=== Work request ===
Give the number of lines in the material below where the word "band" shows up, without anything else.

Start of Block

First-principles data

HISS predicts that Ti2Co3Ge [#194] has a density of states within about 0.4 eV of the Fermi level of 0.538 states/eV per atom.
HISS gives PbS2 [Pnnm] a computed smallest direct gap of 1.946 eV.
GGA-PBEsol predicts that tetragonal germanium disulphide [#122] has a shear modulus (Hill average) of 13.84 GPa, a Young's modulus (Hill average) of 34.10 GPa, an elastic constant C11 of 40.89 GPa, an elastic constant C12 of -1.55 GPa, an elastic constant C13 of 23.23 GPa and an elastic constant C33 of 40.90 GPa. Measurements on GeS2 (amorphous) find a shear modulus of 8.9 GPa and a Young's modulus of 20 GPa.
r2SCAN+D3(BJ) predicts that the (100) surface of NaCuF3 [Pnma] (5.6 Å film) (remark: doubtful: it includes the strain energy of another functional's geometry) has a surface energy of 0.5 J/m².
r²SCAN predicts that the calcium carbonate-IIIb (100) surface (film 8.7 angstroms in thickness) has a computed smallest direct gap of 5.197 eV.
PET-OMat-S (machine-learned potential) gives Mo4As5P [#8] a volume of 17 Å³ per atom.
TPSS predicts that a 2D slab of bismuth selenide bromide [#156] (2L) has a mean electron effective mass of 0.26 electron masses.
MACE-MPA-0 (machine-learned potential) gives MgPb4S4Se [#12] a volume of 26 Å³ per atom.
GGA-PBEsol gives the (110) surface of Y3CoTe [P21/m] (3.5 Å film) a surface energy of 1.1 J/m².
r²SCAN predicts that a titanium-on-platinum substitution in L10 NiPt [#123] (1 of 16 replaced) has a density of states within about 0.4 eV of the Fermi level of 0.959 states/eV per atom, a spin polarisation near the Fermi level of -55.50 %, a net spin moment of the cell of 17.7 μB and a largest spin moment on one atom of 0.929 μB.
EV93 gives the Sc4GeO8 (100) surface [#12] (film 10.1 angstroms in thickness) an electron affinity of 3.3 eV.
PBEsol+DMFT predicts that a (10-10) film of Rh2In2Sn (about 8 Å thick (on the ordered crystal's own axes), with Pb for the outermost In) has a largest lasting moment of a d shell in the paramagnet of 0.052 μB, a largest instantaneous moment of a d shell of 1.146 μB and a mass enhancement of the quasiparticles of 1.079.
PBEsol+SOC predicts that LaCo2 [P6/mmm] has a density of states within about 0.2 eV of the Fermi level of 1.006 states/eV per atom, a largest spin moment on one atom of 0.769 μB and a largest orbital moment on one atom, in size of 0.058 μB.
HSE predicts that MgSe [Cm] has a lattice constant a of 7.300 Å, a lattice constant b of 4.214 Å, a lattice constant c of 10.52 Å, a density of 3.267 g/cm³, a mean distance to the nearest neighbour of 2.573 Å and a mean distance from Se to its 4 nearest neighbours of 2.574 Å. Measurements on MgSe (rock salt, Fm-3m) find a density of 4.2 g/cm³.
SevenNet-l3i5 (machine-learned potential) gives a chlorine-on-selenium substitution (site 2 of 4) in a sheet of Hf2ZrTiSe8 (1 of 16 replaced) a substitution energy of -0.9 eV.
HSE gives a neutral H interstitial in RbKPb2I6 [R3] (30-atom cell) a computed widest gap near the Fermi level of 2.451 eV and a computed gap between filled and empty levels of 0.000 eV.
TPSS predicts that MoPt2 [#12] has a density of states within about 0.4 eV of the Fermi level of 0.599 states/eV per atom.
rev-vdW-DF2 predicts that MoIr2 [#141] (remark: doubtful: it includes the strain energy of another functional's geometry) has a formation energy of -0.3 eV per atom.
HSE12s gives brookite titanium(IV) oxide [#61] a computed band gap of 4.2 eV. In the lab, it shows a band gap of 3.2 eV (brookite, approximate).
r²SCAN predicts that clinopyroxene LiFeSi2O6 [#15] (remark: not the ground state; doubtful: two programs disagree under PBEsol) has a computed band gap of 2.0 eV.
LDA predicts that the TaV2Fe3 (101) surface [#123] (film 10.7 angstroms in thickness) has a work function of 4.2 eV.
HSE gives a neutral vacancy on the tellurium sublattice in a sheet of GeTiTe3 (30-site supercell, all Δμ = 0 relative to the elemental phases) (remark: doubtful: it includes the strain energy of another functional's geometry) a formation energy of -1.3 eV.
r²SCAN predicts that CsRbSc2S4 [Pm] has an energy of mixing from CsScS2 and RbScS2 in the R3m structure of 5.310 meV/atom.
GGA-PBEsol gives a neutral zinc self-interstitial in strontium zincate [#152] (36-atom supercell) a computed widest gap near the Fermi level of 1.533 eV and a computed gap between filled and empty levels of 1.533 eV. As measured, SrZnO2 (Pnma) has a band gap of 3.95 eV (nanostructure, optical absorption edge).
r2SCAN+D3(BJ) predicts that Sn5Ge6Si5 [#156] has a density of states within about 0.4 eV of the Fermi level of 0.109 states/eV per atom.
r²SCAN predicts that Zr4PdAu [#123] has a lattice constant a of 3.317 Å, a lattice constant c of 11.22 Å, a density of 8.987 g/cm³, a mean distance to the nearest neighbour of 2.941 Å and a shortest distance between two atoms of 2.898 Å.
HSE predicts that neutral antisite gold on the nickel sublattice in Ni2AuGa [#123] (32-atom supercell) has a density of states within about 0.4 eV of the Fermi level of 0.167 states/eV per atom.
GGA-PBEsol gives a neutral vacancy on the oxygen sublattice (site 5 of 5) in Sr3CaFe4O12 [#38] (40-site supercell, all Δμ = 0 relative to the elemental phases) a formation energy of 1.8 eV.
r²SCAN gives RbLiZnS2 [#22] a volume of 22 Å³ per atom.
MACE-MPA-0 (machine-learned potential) gives a neutral vacancy on the lithium sublattice in Cs2Li2ThSe4 [#12] (27-site supercell, all Δμ = 0 relative to the elemental phases) a formation energy of 1.9 eV.
rev-vdW-DF2 gives orthorhombic copper metagermanate a formation energy of -1.3 eV per atom.
MACE-MPA-0+D3(BJ) (machine-learned potential) predicts that GaAlSe3 [C2/m] has a volume of 24 Å³ per atom.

End of Block

=== Result of the exercise ===
3